Paper 2. Question 1. Examiner Tips.

Standard
  • The passage will be literary and/or contain description of a person or place or both. You will have to be sensitive to atmosphere and show appreciation of the feelings of the characters in your response.
  • This question is rewarded not only for identification of relevant material in the passage but also inference, development of the ideas and use of supporting detail. There are therefore four types of content required to show advanced comprehension for a top mark out of 15 for Reading.
  • For full marks out of 5 for Writing you need to demonstrate structure, sequence, and ‘a wide range of original and appropriate language’.
  • It will help you enormously to highlight the material you are going to use in the text, and then write a quick plan in order to organise it into a logical structure before you start writing your response. This will enable you to avoid repetition and to make sure you are fully answering the question.
  • Use everything which is relevant, not just some of the material. On the other hand, there may be some parts which you should ignore because they are not covered by the question. • Do not drift away from the text; everything you write must be ‘tethered’ to the passage i.e. have a direct connection with it and be supported by references to it.
  • Before you start writing, decide how formal the task is and adopt an appropriate tone. No question in an exam assessing your ability to use educated English will expect you to use slang or jargon or non-sentences, so expect to have to write in a reasonably formal style whoever your audience is and whatever the task. Even a letter to a relative will be someone distant or older, such as an uncle whom you haven’t met recently, and a report to your fellow students will be official or for publication in the school magazine. It is essential to remember who your audience is and to address them directly as ‘you’.
  • Though you can use short quotations from the passage within your response, you should not copy big chunks of text and you should use your own words when not actually giving details.

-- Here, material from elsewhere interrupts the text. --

Simulation summary

crystal; symmetry; system; method; result
HfSnS4; C2/m; -; HSE06+D3(BJ); "computed widest gap near the Fermi level 0.941 eV; computed gap between filled and empty levels 0.941 eV"
LiLa2ReO6; P21/c; neutral Li antisite on the La site (Li_La), 40-atom cell; DFT-HSE06; "computed widest gap near the Fermi level 1.631 eV; computed gap between filled and empty levels 1.103 eV; net spin moment of the cell 6 μB; largest spin moment on one atom 1.050 μB"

  • If the question has several parts you can either integrate the two, e.g. advantages and disadvantages, or deal with them separately. You can decide on your own structure for your answer, but what matters is that there should be a structure of some kind, and one which the reader can discern.
  • It is time-wasting and does not achieve anything to try to design your answer in the layout which you think might be appropriate in real life, e.g. dividing a newspaper report into columns and adding drawings and extraneous advertising material. This cannot be rewarded and can distract you from the real task of providing appropriate and accurate content for your response.
  • What is important is that your answer should be divided into paragraphs, as all continuous prose should be.
  • If you are given bullet points to remind you what should be included, use them to check you have covered what is required, and they can also help you to structure your answer. The material from the passage should be put into the appropriate section and not repeated.
  • Do not add extra sections, for instance where you are given which questions to ask in an interview, stick to those questions only. It makes the response too fragmented or less focused if you add more.